Her album Hunter was praised by the judges as a “wildly adventurous musical exploration of sexual identities and desires” and Calvi said she wanted to express herself free from shame.
She told PA: “It’s a personally political record and I just think it’s so important with everything that is happening, that the more there is that pushes against that, in terms of expressing a woman’s sexuality free from shame (the better).
“And I guess exploring the fact that I’m gay and talking about that, it feels really important with the rise in homophobia, so I’m really happy that more people are going to hear this record.”

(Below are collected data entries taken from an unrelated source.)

BaSr2SnO in P4/mmm; DFT (r2SCAN); enthalpy of formation: -1.65 eV/atom
CdAl$_2$Te$_2$Se$_2$ in No. 5; hybrid DFT (HSE06); mean distance between the aluminum site and the 4 closest atoms: 2.516 Å
InGa5Sb6 in P3m1; DFT (PBEsol); average volume per atom: 29.5 Å³ per atom
Cu2InAlOSe3 in P1; DFT (PBEsol) (remark: without LO-TO splitting); highest Γ-point phonon frequency: 643 cm-1
CdHgZn$_5$Te$_7$ in No. 160; Stillinger-Weber (force field); compression modulus: 50 GPa
Au$_2$In$_2$SeS$_3$ in No. 8; hybrid DFT (HSE06); average volume per atom: 27.7 Å³ per atom
YSF in No. 62; M08-SO; calculated lowest direct bandgap: 6.908 eV
HfPdGeSi in No. 31, lattice parameters set to TiPdGeSi values; HSE12; calculated band gap: 0.00 eV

In May a couple were subjected to a homophobic attack and robbery by a gang when they refused to kiss on a bus.
Last month Mayor of London Sadiq Khan launched the capital’s Pride parade with an attack on then prime ministerial hopeful Boris Johnson for using “homophobic language”.
Calvi said: “It’s always a scary thing, that you win these rights but they can be taken away as easily as you win them.
“There is no time that you can feel ‘Oh we have done everything now’, I think that is true of equality in all different ways. It’s scary times.”
This is the third time Calvi has been shortlisted for the prestigious music prize and offered advice for first time nominees including Little Simz and Slowthai, saying: “I think just enjoy it because it’s such an amazing thing to be part of.
“I’m just really happy and I guess I have experienced losing twice so I know how to lose. But just to be nominated is incredible.”
The winner of the Hyundai Mercury Prize will be announced at an awards ceremony at the Eventim Apollo in Hammersmith on September 19.